Mali crisis: ICC launches inquiry into 'atrocities'

Rebels in northern Mali. Photo: 16 July 2012 Mali rebels are accused of executions, rapes and the use of child soldiers

The International Criminal Court (ICC) has launched a preliminary inquiry into alleged atrocities committed in rebel-held northern Mali.

ICC chief prosecutor Fatou Bensouda said the move followed a request by the Malian government.

Armed groups - including Islamist rebels - are accused of executions, rapes and the use of child soldiers.

The rebels took control of northern Mali after an army coup in March in the impoverished West African country.

'War crime'

"I have instructed my office to immediately proceed with a preliminary examination of the situation," Ms Bensouda said in a statement on Wednesday.

She said that the Malian government had admitted that it was "unable to prosecute or try the perpetrators".

The inquiry would seek to establish there are grounds to bring charges for the alleged atrocities.

Ms Bensouda earlier said that she regarded the destruction of Muslim shrines in the ancient city of Timbuktu as "a war crime".

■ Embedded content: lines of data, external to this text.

Neural-network predictions for known or invented materials (not simulated directly).

We ran ML-r2SCAN meta-GGA on cubic Al2Pt (Fm-3m, No. 225) and found that its intrinsic resistivity at 300 K is 7 μΩ cm.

Output of a DFT surrogate for possibly hypothetical materials (not calculations).

Calculations on LaGd5Re2Ru2 (Cmmm, #65) with ML-DFT-PBEsol yield a bulk resistivity at room temperature of 80 μΩ·cm.
With ML-r2SCAN+rVV10, we obtain for Ba3Ag25Sb4Te18Se7 (Pnma) an E_form of -0.34 eV/atom.
With an ML model of the study of adsorption in HSE06 (starting from r2SCAN's structures), we obtain for a (014)-oriented surface of Rh2AlN2 (Pmmm, #47) an E_ad of O using HSE06 of 0.27 eV.
With ML-DFT-r2SCAN, we obtain for the YTe/InGaP2(001) metal-semiconductor junction an areal energy density of the interface of -0.37 J/m².
Calculations on a neutral Ru vacancy in RuIrSi2 (Cm) (Ru-rich) with ML-DFT-r2SCAN yield an E_form of 1.68 eV.
With ML-DFT-r2SCAN, we obtain for La2RhSi (Amm2) an E_form of -0.78 eV/atom.
With ML-DFT-r2SCAN, we obtain for Dy4TaFe12Ge6B4 (P42/mnm, #136) a ħω_p (r²SCAN) of 1.57 eV.
With ML-r2SCAN+U and HSE06, we obtain for Mg2Ni3O5 (Immm, #71) an ε(0) of 10.8.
Task: estimate the ML-r²SCAN+U result for NaLi2CrF6 in R3 (remark: without LO-TO splitting).
Answer: highest zone-center phonon 583 cm-1

Task: estimate the ML-r²SCAN+rVV10 result for C8H20F2O2Sn in Aea2.
Answer: hole mass 5.4 m_e

Q: What does ML-r²SCAN with HSE06 band edges give for a ZrVSi contact to diamond(111) (remark: this method failed a lab check)?
A: The electron barrier is 4.06 eV.

Task: estimate the ML-r2SCAN result for Be2GeTiAs4(101) surface in I-4.
Answer: surface energy 0.92 J/m2

Task: estimate the ML-r²SCAN with HSE06 band edges result for a Pr_Cr center in Pr2Cr3O12 in P21/c (remark: further charges may be stable; 4f levels left out).
Answer: transition level above valence band (0/-1) 2.35 eV

Q: What does ML-r²SCAN with HSE06 band edges give for a Li_Cd center in Cd3Zr2O7 in Cmc21 (remark: further charges may be stable)?
A: The transition level above valence band (0/-1) is 0.81 eV.

Q: What does ML-HSEsol give for CdSb2Se4 in Fd-3m?
A: The predicted band gap is 0.83 eV.

Q: What does ML-r2SCAN give for a neutral V_Cu center in Cu7SnS8 in F-43m (Cu-rich limit)?
A: The formation energy is 1.41 eV.

Task: estimate the ML-HSE06 result for an Al_Zn center in Zn2BeO3 in Imm2 (remark: further charges may be stable).
Answer: transition level above valence band (+1/0) 3.55 eV

Task: estimate the ML-r²SCAN+rVV10 result for glassy Zr0.55La0.3Ti0.15Ox (remark: a learned potential made the glass).
Answer: Young's modulus 114 GPa

Q: What does ML-r2SCAN give for a neutral V_N center in NiZrWN4 in Imma (N-rich limit)?
A: The formation energy is 1.77 eV.

Q: What does ML-HSE06 give for Li26GaNb7O32 in P1?
A: The predicted band gap is 5.26 eV.

Q: What does ML-PBEsol give for the (001) surface of Zr3Nb2CrAs3 in I4/mmm?
A: The work function is 3.04 eV.

Task: estimate the ML-r²SCAN+rVV10 result for Mo(110) on CoSi2(110) (fluorite structure) (remark: this method failed a lab check).
Answer: work of separation 4.69 J/m²

Task: estimate the ML-r2SCAN result for LaMg6ScZn6 in C2/c.
Answer: shear modulus 40.1 GPa

Q: What does ML-r²SCAN+rVV10 give for the dilute limit of Zn doping in Sb in R-3m?
A: The heat of solution from its element is 0.57 eV.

Be-doped Pt at 550 K | ML-r²SCAN | Gibbs energy of GB segregation -0.40 eV
K-doped Pt at 600 K | ML-r²SCAN | Gibbs energy of GB segregation -1.30 eV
Within ML-r2SCAN+rVV10 with HSE06 band edges, a Vac_Sb center in triclinic BiSb₃Se₆ (P1) (at the defect's most favorable μ limit) (remark: further charges may be stable) is found to have a defect formation energy at mid-gap of 0.48 eV.
Within ML-r2SCAN with HSE06 band edges, a Ta_W center in monoclinic tungstic oxide (P2₁/c) (at the defect's most favorable μ limit) (remark: further charges may be stable) is found to have a defect formation energy at mid-gap of 0.85 eV.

Estimates, from a fitted model

# ML-estimated highest optical phonon frequency [cm⁻¹]; ML-estimated Debye temperature [K]; ML-estimated bulk modulus K [GPa]; ML-estimated volume per atom [Å³]
CsNd2I5 151 115 16 42.4
Cs2V3.6Ga0.4Pd3O14 944 272 41 16.55
Co0.03Eu0.97Te 119 186 40 35.4
MnMg2SO6 1187 509 80 11.87
LiSiSeN [Pnma] 957 408 63 15.69
NaCSe0.94NO0.06 2219 186 14 20.6
AsI5 240 101 9 41.5
Mn5N6 699 562 140 9.95
SrCaAl4O8 920 556 100 12.83
PrYO3 599 442 150 14.81
Sr2Li2Ga4Pb 322 267 42 23.1
Mn2CdSe3 221 193 51 25.6
TbBi3SICl9 341 157 26 28.5
Hf0.96Zr0.04N1.33 729 464 230 10.87
NaAlAsO4Br0.04F0.96 [C2/c] 962 553 100 11.17
HgRh2S4 386 242 110 18.48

The army seized power in Mali in March, accusing the elected government of not doing enough to halt the National Movement for the Liberation of Azawad (MNLA) and the Islamist groups.

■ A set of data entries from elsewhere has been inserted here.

Q: What does ML-r2SCAN and r2SCAN+rVV10 give for LiSF (P3m1)?
A: The birefringence is 0.574.

Task: estimate the ML-r2SCAN+rVV10 shifted to the HSE06 gap result for CsNa2PuI6 (Fmmm).
Answer: refractive index at 589 nm 1.85

Q: What does ML-r²SCAN give for PdPt7Zn2Sb2 (I4/mmm)?
A: The resistivity times mean free path is 13.2 ×10⁻¹⁶ Ω m².

Q: What does ML-r2SCAN+rVV10 shifted to the HSE06 gap give for SrAgScPo3 (P21/m)?
A: The predicted onset above band gap is 0.407 eV.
Crystal	Space group	Theory	Cohesive energy of the solid [eV per atom]
cubic PdAlMnSn	F-43m, No. 216	ML-DFT (r2SCAN)	3.83
trigonal Li4TeAs2S3O5	P3, No. 143	ML-DFT (r2SCAN)	3.96
In9Ag8Ir3Rh12	Pmmm	ML-DFT (r2SCAN)	4.26
Hf3Nb7B20	Pmmm	ML-DFT (r2SCAN)	7.15
tetragonal Hf3MnNi12	P4/mmm, No. 123	ML-DFT (r2SCAN)	5.28
Mn8LaO3	C2/m	ML-DFT (r2SCAN)	4.33
hexagonal Tb3CuSiS7	P63, No. 173	ML-DFT (r2SCAN)	5.29
orthorhombic Mg2Ta3Ti6Zn	Fmmm, No. 69	ML-DFT (r2SCAN)	4.70
hexagonal Zr3CoAu2Al3	P-62m, No. 189	ML-DFT (r2SCAN)	5.09
hexagonal SrLa2Al2Zn4	P6/mmm, No. 191	ML-DFT (r2SCAN)	2.87
BeCdH2F2	I-42d	ML-r2SCAN+rVV10	3.49
Fr2AlTe3H3	Amm2	ML-r2SCAN+rVV10	2.82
* amorphous Si27S73: ML-r²SCAN+D3 (remark: a learned potential made the glass) formation energy -0.53 eV/atom
* amorphous Si75La14Sr11 oxide: ML-DFT (r2SCAN) (remark: a learned potential made the glass) formation energy -3.08 eV/atom
* non-crystalline Si-Y-O (cation ratio Si:Y = 72:28): ML-DFT (r2SCAN) (remark: a learned potential made the glass) formation energy -3.15 eV/atom
* amorphous Se69La26Sr5 oxide: ML-DFT (r2SCAN) (remark: a learned potential made the glass) formation energy -2.08 eV/atom
* non-crystalline Ta-Al-Y-O (cation ratio Ta:Al:Y = 55:37:8): ML-DFT (r2SCAN) (remark: a learned potential made the glass) formation energy -3.06 eV/atom
* amorphous Sc52La37Si11 oxide: ML-DFT (r2SCAN) (remark: a learned potential made the glass) formation energy -3.47 eV/atom
* non-crystalline gallium-germanium-tellurium-sulfur (11 at.% Ga, 5 at.% Ge, 19 at.% Te and 65 at.% S): ML-r²SCAN+D3 (remark: a learned potential made the glass) formation energy -0.16 eV/atom
* non-crystalline Si26.8Y7.9Ta3O40.4N21.8: ML-DFT (r2SCAN) (remark: a learned potential made the glass) formation energy -2.37 eV/atom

ML estimates for materials that may not exist:

ML-r²SCAN run on KBa₂InSO₇ (space group Fmm2) finished: widest phonon gap = 205 cm-1
ML-r²SCAN run on Cs₃AgO₂ (space group P2₁/c) finished: predicted least direct gap with spin-orbit coupling = 2.13 eV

But the rebels then took advantage of the army's disarray to seize the whole of the north - an area the size of France.

Among the insurgents are Tuareg and groups linked to al-Qaeda in the Islamic Maghreb, the north-African wing of al-Qaeda.

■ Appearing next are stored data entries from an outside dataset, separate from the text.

{"compound": "KLuZnO3", "space_group": "Cmcm", "method": "ML-r²SCAN+rVV10 shifted to the HSE06 gap", "absorption threshold for vertical transitions at α = 1 μm⁻¹ [eV]": 4.38}
{"compound": "Ba4CoSi2O10", "space_group": "R3c", "method": "ML-r²SCAN shifted to the HSE06 gap", "absorption threshold for vertical transitions at α = 1 μm⁻¹ [eV]": 2.59}
{"compound": "Ca3GaInO6", "space_group": "R-3c", "method": "ML-r²SCAN shifted to the HSE06 gap", "absorption threshold for vertical transitions at α = 1 μm⁻¹ [eV]": 4.83}
{"compound": "K9Po3H4", "space_group": "R-3m", "method": "ML-r²SCAN+rVV10 shifted to the HSE06 gap", "absorption threshold for vertical transitions at α = 1 μm⁻¹ [eV]": 2.38}
{"compound": "BaAgIrF6", "space_group": "P-31c", "method": "ML-r²SCAN shifted to the HSE06 gap", "absorption threshold for vertical transitions at α = 1 μm⁻¹ [eV]": 4.45}
{"compound": "Th3CrPoO11", "space_group": "Fm-3m", "method": "ML-r²SCAN shifted to the HSE06 gap", "absorption threshold for vertical transitions at α = 1 μm⁻¹ [eV]": 2.16}
{"compound": "ScAgOS", "space_group": "R-3m", "method": "ML-r²SCAN shifted to the HSE06 gap", "absorption threshold for vertical transitions at α = 1 μm⁻¹ [eV]": 2.76}
{"compound": "Ba2PbUO6", "space_group": "R-3", "method": "ML-r²SCAN+rVV10 shifted to the HSE06 gap", "absorption threshold for vertical transitions at α = 1 μm⁻¹ [eV]": 3.72}
{"compound": "gallium orthoborate", "space_group": "Pnma", "method": "ML-r²SCAN shifted to the HSE06 gap", "absorption threshold for vertical transitions at α = 1 μm⁻¹ [eV]": 6.30}
{"compound": "Li6Hg2Te3S11", "space_group": "Cmc21", "method": "ML-r²SCAN+rVV10 shifted to the HSE06 gap", "absorption threshold for vertical transitions at α = 1 μm⁻¹ [eV]": 2.64}
{"compound": "Ba4La3F17", "space_group": "P1", "method": "ML-r²SCAN shifted to the HSE06 gap", "absorption threshold for vertical transitions at α = 1 μm⁻¹ [eV]": 8.73}
{"compound": "KAgZrTeS2", "space_group": "P21/m", "method": "ML-r²SCAN shifted to the HSE06 gap", "absorption threshold for vertical transitions at α = 1 μm⁻¹ [eV]": 1.36}
{"compound": "KNaTlF5", "space_group": "C2/c", "method": "ML-r²SCAN shifted to the HSE06 gap", "absorption threshold for vertical transitions at α = 1 μm⁻¹ [eV]": 5.61}
{"compound": "Li2IrH2F8", "space_group": "C2/m", "method": "ML-r²SCAN shifted to the HSE06 gap", "absorption threshold for vertical transitions at α = 1 μm⁻¹ [eV]": 2.51}
{"compound": "Al2SnOCl6", "space_group": "P21/c", "method": "ML-r²SCAN+rVV10 shifted to the HSE06 gap", "absorption threshold for vertical transitions at α = 1 μm⁻¹ [eV]": 5.06}
{"compound": "antimonous sulfate", "space_group": "R-3c", "method": "ML-r²SCAN shifted to the HSE06 gap", "absorption threshold for vertical transitions at α = 1 μm⁻¹ [eV]": 5.39}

Mali was once considered one of the most stable countries in the region.

In a separate development, a think-tank warned in its report that any military intervention in Mali could sink the country further into chaos.

The International Crisis Group, also urged Mali's warring parties - as well as the world community - to try to find a political solution to the crisis.

Last week, French Foreign Minister Laurent Fabius said he was not ruling out a military option in Mali.